Team LiB
Previous Section Next Section

2.1. Installation

The installation instructions given in this chapter are designed to apply to both active branches (1.x and 2.x) of the Apache web server running on Linux systems. If you are running some other flavor of Unix, I trust you will understand what the minimal differences between Linux and your system are. The configuration advice given in this chapter works well for non-Unix platforms (e.g., Windows) but the differences in the installation steps are more noticeable:

  • Windows does not offer the chroot functionality (see the section Section 2.4) or an equivalent.

  • You are unlikely to install Apache on Windows from source code. Instead, download the binaries from the main Apache web site.

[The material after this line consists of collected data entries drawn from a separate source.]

Machine-learning estimates for known or invented materials (not simulated directly)

We ran an ML model of the study of a defect (r2SCAN, against HSE06's band edges) on the Cu interstitial (Cu_i) in triclinic HfTiO4 [P-1] (remark: further charges may be stable) and found that its defect formation energy at mid-gap under the most favorable growth conditions is 1.75 eV.

We ran ML-HSE06 on Sr2MgAlN3 [P-1] and found that its estimated electronic band gap is 2.88 eV.

We ran ML-r2SCAN with hybrid band edges on a-Ti0.9Si0.1O2 on top of GaSb (remark: a learned potential made the glass; this method failed a lab check) and found that its electron injection barrier is 0.89 eV.

When the (110) face of orthorhombic DyEr6V5Se4S12 [Cmcm] is calculated with ML-r2SCAN, the γ_surf is 0.88 J m⁻².

We ran ML-r2SCAN+rVV10 with HSE06 band edges on monolayer SnS on Al(111) (remark: this method failed a lab check) and found that its n-type Schottky barrier is 0.84 eV.

When tetragonal Sr2AgZn4Fe3 [P4/mmm] is calculated with ML-r2SCAN, the estimated electronic band gap is 0.00 eV.

When Na10Zr2Sc3Zn2Co3 [P-3m1] is calculated with ML-PBEsol, the modulus of rigidity (G) is 8.7 GPa.

We ran ML-HSE06 on the (10-10) face of trigonal KTlF4 [P3_1] (from the bulk band edges) and found that its ionization potential is 9.47 eV.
Neural-network predictions (not first-principles results):

1. La3Ta12P2Ir2Rh11 in R-3: ML-DFT-r2SCAN highest magnetic moment on any atom 0.149 Bohr magnetons
2. Zn4In4Cu4Sr in No. 139: ML-DFT-r2SCAN highest magnetic moment on any atom 0.163 Bohr magnetons
3. Tc5Cu9Zn2Se5O16 in No. 5: ML-r2SCAN+U highest magnetic moment on any atom 1.61 Bohr magnetons
4. CoS2O2N2 in No. 12: ML-DFT-r2SCAN highest magnetic moment on any atom 2.53 Bohr magnetons
5. CoTa3 in No. 223: ML-DFT-r2SCAN highest magnetic moment on any atom 1.13 Bohr magnetons
6. ScCoIn in P4/nmm: ML-DFT-r2SCAN highest magnetic moment on any atom 1.41 Bohr magnetons
7. Ta3Fe4O14 in No. 121: ML-r2SCAN+U highest magnetic moment on any atom 3.9 Bohr magnetons
8. RhNiTa in No. 1: ML-DFT-r2SCAN highest magnetic moment on any atom 0.292 Bohr magnetons
9. Pd5Cu2Fe3Al10 in No. 8: ML-DFT-r2SCAN highest magnetic moment on any atom 2.01 Bohr magnetons
10. Sr2SiSnRu2 in No. 25: ML-DFT-r2SCAN highest magnetic moment on any atom 0.151 Bohr magnetons
11. Ca3ZnFe4C10O30 in No. 1: ML-r2SCAN+U highest magnetic moment on any atom 4.1 Bohr magnetons
12. NbAlFeMo in P-4: ML-DFT-r2SCAN highest magnetic moment on any atom 2.26 Bohr magnetons
13. As3NiCu4 in No. 123: ML-DFT-r2SCAN highest magnetic moment on any atom 0.59 Bohr magnetons
14. MnNi4Li5O10 in No. 223: ML-r2SCAN+U highest magnetic moment on any atom 2.80 Bohr magnetons
15. Gd10C4Cl17 in No. 2: ML-r2SCAN+rVV10 highest magnetic moment on any atom 7.1 Bohr magnetons
16. ZrFeP2 in P21/m: ML-DFT-r2SCAN highest magnetic moment on any atom 1.79 Bohr magnetons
Surrogate-model predictions (not first-principles results)

| compound | symmetry | functional | remark | result |
|---|---|---|---|---|
| Si<sub>2</sub>AsP<sub>3</sub>OsW | P-1 | ML-r2SCAN meta-GGA | - | incompressibility 170 GPa |
| AlAsP (12.5% P)–Zn<sub>0.4375</sub>Mg<sub>0.5625</sub>S<sub>0.6875</sub>Te<sub>0.3125</sub> heterointerface, pseudomorphic on GaAs(001) | - | ML-HSE06+SOC | this method failed a lab check | band offset CBM(Zn<sub>0.4375</sub>Mg<sub>0.5625</sub>S<sub>0.6875</sub>Te<sub>0.3125</sub>) − CBM(AlAs<sub>0.875</sub>P<sub>0.125</sub>) 0.13 eV |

ML-r2SCAN and r2SCAN+rVV10 predicts that Rb2PaUSe6 (Fm-3m) has a static dielectric constant κ of 31.9. ML-r2SCAN predicts that BaLa4Cu5O12 (P4/m) has a static dielectric constant κ of 23.5. ML-r2SCAN predicts that K2Ba2CaO4 (Cm) has a static dielectric constant κ of 14.1. ML-r2SCAN predicts that NaBe4NbO7 (P63mc) has a static dielectric constant κ of 14.1. ML-r2SCAN gives DyCd2Bi2BrO6 (C2/m) a static dielectric constant κ of 18.5. ML-r2SCAN+U, with HSE06's ε∞ gives Fe6MnO8 (Fm-3m) a static dielectric constant κ of 15.1. ML-r2SCAN+U and HSE06 gives NiVO3 (P-1) a static dielectric constant κ of 17.0. ML-r2SCAN gives Rb2RaTePt2O8 (Cm) a static dielectric constant κ of 10.8. ML-r2SCAN predicts that Fr12Ca3Mg11F40 (Pnma) has a static dielectric constant κ of 8.5. ML-r2SCANh predicts that Ca2InS4 (P-1) has a static dielectric constant κ of 11.2. ML-r2SCAN+U, with HSE06's ε∞ gives MgTa2O6 (P321) a static dielectric constant κ of 33.6. ML-r2SCAN+U and HSE06 predicts that K2V8O21 (P-42m) has a static dielectric constant κ of 25.0. ML-r2SCAN gives SbO2F (Cc) a static dielectric constant κ of 11.5. ML-r2SCAN and r2SCAN+rVV10 predicts that GeS2 (Fdd2) has a static dielectric constant κ of 7.2. ML-r2SCAN+rVV10 predicts that DySbTe3 (R3m) has a static dielectric constant κ of 43.6. ML-r2SCAN+U and HSE06 gives Ni10Te9C6O10 (R3) a static dielectric constant κ of 10.5. ML-r2SCAN and r2SCAN+rVV10 predicts that NaH2NbO4·H2O (P2_1/m) has a static dielectric constant κ of 7.9. ML-r2SCAN+U and HSE06 predicts that Rb4Ni2O5 (I4/m) has a static dielectric constant κ of 8.4. ML-r2SCAN and r2SCAN+rVV10 predicts that HgSiSe (Pmn2_1) has a static dielectric constant κ of 14.0. ML-r2SCAN+U, with HSE06's ε∞ predicts that CsPuNp7Ag7O32 (P4mm) has a static dielectric constant κ of 13.0. ML-r2SCAN and r2SCAN+rVV10 gives RbCa6MgInAs6 (C2/m) a static dielectric constant κ of 16.1. ML-r2SCAN predicts that Ca3PN (C2) has a static dielectric constant κ of 20.5. ML-r2SCAN gives Na3LiTeO5 (P-1) a static dielectric constant κ of 9.1. ML-r2SCAN gives Sr10Mg2Al2P3N7 (P21) a static dielectric constant κ of 17.7.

  • Disk paths are different though the meaning is the same.

2.1.1. Source or Binary

One of the first decisions you will make is whether to compile the server from the source or use a binary package. This is a good example of the dilemma I mentioned at the beginning of this chapter. There is no one correct decision for everyone or one correct decision for you alone. Consider some pros and cons of the different approaches:

  • By compiling from source, you are in the position to control everything. You can choose the compile-time options and the modules, and you can make changes to the source code. This process will consume a lot of your time, especially if you measure the time over the lifetime of the installation (it is the only correct way to measure time) and if you intend to use modules with frequent releases (e.g., PHP).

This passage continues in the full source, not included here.